The package 'inte.sm' and/or 'd.sm' should be included before
symbolic integration so that it become more powerful on integration. It
is recommended that to expand the integrand by the function expand()
and/or by setting the switch expand=on before symbolic integration.
If symbolic integration fails, the user can define the simple
integral or derivative, then evaluates the integration again (see
7.13 Learning from User).
If the user wants numerical integration by ninte(), the
package 'NInte.sm' should be included before doing numerical
integration (see 8.5 Numeric Integration Package).
7.6.1 Indefinite Integration
SymbMath finds indefinite integrals by functions
inte(expr, x)
Note that the arbitrary constant is not represented.

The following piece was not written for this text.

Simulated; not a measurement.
{"formula": "Mg2Ag6Zn", "space_group": "P4_2/mnm", "property": "orbital make-up of the electronic states", "method": {"name": "r²SCAN, with Löwdin's projections of the states", "program": "our DFT code", "known_error": "In our tests on 61 crystals, our DFT code and VASP agreed within 0.05 eV on a centre and 1 point on a share nine times in ten, but another choice of orbitals often changes a share by 10 to 60% of itself, and typically moves a centre by 0.1 eV, or by 0.3 for an early metal's d and 0.7 for a metal's p."}, "notes": ["Our DFT code projects the states on free atoms' orbitals, made orthogonal by Löwdin's method, and our own script averages over energy, so counts and shares are approximate.", "A shell's centre is the mean energy of the middle 80% of its filled states, over all its element's atoms, and its marks are the means around their 10% and 90% points. Its count includes its share of the bonds, so a formally empty shell has one too.", "In our tests against measurement (in arXiv:1505.05245 and arXiv:2007.11150), r²SCAN put the d states of Zn and Cd 1.6 to 3.2 eV too high.", "Energies are from the Fermi level, and states are counted down to −12 eV, or −17 for Zn 3d. A shell may have gaps between its marks, so its centre is a mean and needn't be a level. Weight in a distant band can pull a mark far out, and the centre too.", "Densities of states are of both spins, and are converged to about 5%, except beside narrow peaks and in dips. Those at the Fermi level are averaged over about 0.1 eV, so beside a steep edge they take in its tail."], "caution": "Some of these results are doubtful; see the notes after them.", "structure": {"cell": {"a": 8.62, "c": 4.127}, "sites": [["Mg", "4f", 0.3179, 0.3179, 0], ["Ag", "4g", 0.3528, 0.6472, 0], ["Ag", "8i", 0.0115, 0.6695, 0], ["Zn", "2a", 0, 0, 0]], "relaxed_in": "r²SCAN", "starting_structure": "a calculated one from the Alexandria database"}, "values": {"filled_shells": {"Ag 4d": {"electrons_per_atom": 9.9, "centre_eV": -5.15, "lower_mark_eV": -6.3, "upper_mark_eV": -4.0}, "Zn 3d": {"electrons_per_atom": 10.0, "centre_eV": -7.66, "lower_mark_eV": -7.7, "upper_mark_eV": -7.1}}, "states_at_the_fermi_level_per_eV_per_atom": 0.23, "mean_states_per_eV_per_atom_in_ranges_from_the_fermi_level": {"−1.5 to 0 eV": 0.27, "−0.3 to 0 eV": 0.26, "0 to 0.3 eV": 0.23, "0 to 1.5 eV": 0.24}, "shares_at_the_fermi_level_percent": {"Ag 4d": 8, "the rest": 92}, "states_at_the_fermi_level_per_eV_per_atom_of_its_element": {"Ag 4d": 0.028, "Zn 3d": 0.004}}, "ground_state": {"method": "r²SCAN", "program": "our DFT code", "energy_above_hull_meV_per_atom": 5, "magnetic_order": "none"}, "notes_on_the_results": {"notes": ["Within 1.5 eV of the Fermi level the density of states, per eV and atom and averaged over about 0.1 eV, is highest (0.33) at −0.90 eV. Within 1.5 eV of the Fermi level it is lowest (0.21) at +1.35 eV.", "The rest of the states lies in shells that aren't named, such as most elements' outer s, or in no orbital, as between the atoms. At the Fermi level it is so large that the named shells are a poor description. Most metals' empty p shells aren't projected on, so their neighbours' counts and shares take in part of that weight."]}, "run_times": {"this_property": ["Our DFT code, r²SCAN single point with density of states (18 atoms, 144 k-points, 1,024-point k-mesh for the density of states): 32 s on 16 vCPUs (AMD EPYC)."]}}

Example 7.6.1. Find indefinite integrals.
Input:
inte(sinh(x)*e^sinh(x)*cosh(x), x)
inte(sinh(x)^2*cosh(x), x)
inte(x^1.5*exp(x), x)
end
Output:
-e^sinh(x) + sinh(x)*e^sinh(x)
(1/3)*sinh(x)^3
ei(1.5, x)
Example 7.6.2. Find indefinite double integrals.
Input:
inte(inte(x*y, x), y)
end
Output:
(1/4)*x^2*y^2
Example 7.6.3. Find the line integral.
Input:
x=2*t
y=3*t
z=5*t
u=x+y
v=x-y
w=x+y+z
inte((u*d(u,t)+v*d(v,t)+w*d(w,t), t)
end
Output:
63*t^2
Example 7.6.4. Find the integral of sin(x)/x by the mean of
the 'inte.sm' package.
Input:
include('inte.sm')
inte(sin(x)/x, x)
end
Output:
done
si(x)
Defining an integral is similar to defining a rule.
Example 7.6.5
Input:
inte(sin(x_)/x_, x_) := si(x)
inte(sin(t)/t, t)
end
Output:
inte(sin(x_)/x_, x_) := si(x)
si(t)
7.6.2 Definite Integration
SymbMath finds definite integrals by functions
inte(expr, x, xmin, xmax)
Example 7.6.6. Find the definite integral of y=exp(1-x) with
respect to x taken from x=0 to x=infinity.
Input:
inte(exp(1-x), x from 0 to inf)
end
Output:
e
Example 7.6.7. Discontinuous integration of 1/x^2 and 1/x^3
with discontinuity at x=0.
Input:
inte(1/x^2, x from -1 to 2)
inte(1/x^3, x from -1 to 1)
end
Output:
inf
0